Sep 292012
 

I’ll put it out there straight away. I’m a big fan of Lewis Hamilton. I think that his talent in the car is incredible, and watching him put it to work is fascinating. He’s in many ways like Jean Alesi: talented but troubled. A Juan Pablo Montoya for this generation. I’m also a big fan of McLaren. I have nothing but respect and admiration for Ron Dennis, who has steered the organisation through forty years of change and conflict. Martin Whitmarsh has taken the reins brilliantly, and consistently gives great TV interviews. So Hamilton leaving McLaren is in many ways for me similar to when Colin McRae left Subaru for Ford. When favourite driver leaves favourite team, what’s a fan to do?

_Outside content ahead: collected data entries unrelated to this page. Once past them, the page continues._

Relaxed structures: AlBiS2

In AlBiS2, every Al atom was replaced by Ga or In. Each began in the structure of AlBiS2, and the atoms and the lattice relaxed within its symmetry.

AlBiS2 (P2/c), relaxed in MS-B86bl (VASP):
{"group": "P2/c", "cell": {"a": 8.47, "b": 3.535, "c": 6.104, "beta": 103.88}, "sites": [["Al", "2f", 0.5, 0.2496, 0.75], ["Bi", "2e", 0, 0.2181, 0.25], ["S", "4g", 0.3419, 0.2482, 0.3638]]}

GaBiS2 (P2/c), relaxed in PBEsol (VASP):
{"group": "P2/c", "cell": {"a": 8.423, "b": 3.537, "c": 6.125, "beta": 103.6}, "sites": [["Bi", "2e", 0, 0.2144, 0.25], ["Ga", "2f", 0.5, 0.2487, 0.75], ["S", "4g", 0.337, 0.2478, 0.3636]]}

GaBiS2 (P2/c), relaxed in MS-B86bl (VASP):
{"group": "P2/c", "cell": {"a": 8.47, "b": 3.58, "c": 6.203, "beta": 103.31}, "sites": [["Bi", "2e", 0, 0.2112, 0.25], ["Ga", "2f", 0.5, 0.2496, 0.75], ["S", "4g", 0.3382, 0.2471, 0.3656]]}

InBiS2 (P2/c), unstable to distortion according to a learned potential, relaxed in PBEsol (VASP):
{"group": "P2/c", "cell": {"a": 8.663, "b": 3.709, "c": 6.467, "beta": 104.14}, "sites": [["Bi", "2e", 0, 0.1937, 0.25], ["In", "2f", 0.5, 0.2515, 0.75], ["S", "4g", 0.3264, 0.245, 0.3604]]}

InBiS2 (P2/c), unstable to distortion according to a learned potential, relaxed in MS-B86bl (VASP):
{"group": "P2/c", "cell": {"a": 8.743, "b": 3.759, "c": 6.548, "beta": 104.12}, "sites": [["Bi", "2e", 0, 0.1892, 0.25], ["In", "2f", 0.5, 0.2515, 0.75], ["S", "4g", 0.3278, 0.2444, 0.3608]]}

GaBiS2 (P2/c), held on the lattice of AlBiS2, relaxed in PBEsol (VASP):
{"group": "P2/c", "cell": {"a": 8.407, "b": 3.503, "c": 6.035, "beta": 104.03}, "sites": [["Bi", "2e", 0, 0.2234, 0.25], ["Ga", "2f", 0.5, 0.2488, 0.75], ["S", "4g", 0.3359, 0.2487, 0.3609]]}

GaBiS2 (P2/c), held on the lattice of AlBiS2, relaxed in MS-B86bl (VASP):
{"group": "P2/c", "cell": {"a": 8.47, "b": 3.535, "c": 6.103, "beta": 103.89}, "sites": [["Bi", "2e", 0, 0.2191, 0.25], ["Ga", "2f", 0.5, 0.2577, 0.75], ["S", "4g", 0.3369, 0.2439, 0.3621]]}

Relaxed crystal structures

CsBaSr2 (Fm-3m), relaxed in r2SCAN+rVV10:
{"group": "Fm-3m", "cell": {"a": 10.248}, "sites": [["Sr", "8c", 0.25, 0.25, 0.25], ["Ba", "4a", 0, 0, 0], ["Cs", "4b", 0.5, 0.5, 0.5]]}

Sr2AuTe (R-3m), relaxed in r2SCAN+rVV10:
{"group": "R-3m", "cell": {"a": 4.609, "c": 22.514}, "sites": [["Sr", "6c", 0, 0, 0.2543], ["Au", "3a", 0, 0, 0], ["Te", "3b", 0, 0, 0.5]]}

Sr2PtAu (Fm-3m), relaxed in r2SCAN+rVV10:
{"group": "Fm-3m", "cell": {"a": 7.403}, "sites": [["Sr", "8c", 0.25, 0.25, 0.25], ["Pt", "4a", 0, 0, 0], ["Au", "4b", 0.5, 0.5, 0.5]]}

That being said, I’m finding the press/Twitter/forum comments on Friday’s driver market news very interesting. If you’ve been living on Mars recently, you may not know that Lewis Hamilton is to leave McLaren at the end of 2012 and join Mercedes. Lewis’s McLaren seat will be filled by Sergio Perez, and Lewis is chucking Michael Schumacher out of his Mercedes.

Lewis Hamilton

Lewis Hamilton, Vodafone McLaren Mercedes, Silverstone 2012
Photo ©giles-guthrie.com

Going to Mercedes

If rumour is correct, Mercedes are paying Hamilton a lot of money. The deal is for three years, and it’s reputedly worth $100m (according to The Daily Telegraph). This would probably make Hamilton the most richly rewarded driver ever. (Footnote: It can be difficult to track this accurately, but I think that Schumacher, Alonso and Raikkonen have all been paid $26m per season by Ferrari. I’m not aware of any rivers getting more than this)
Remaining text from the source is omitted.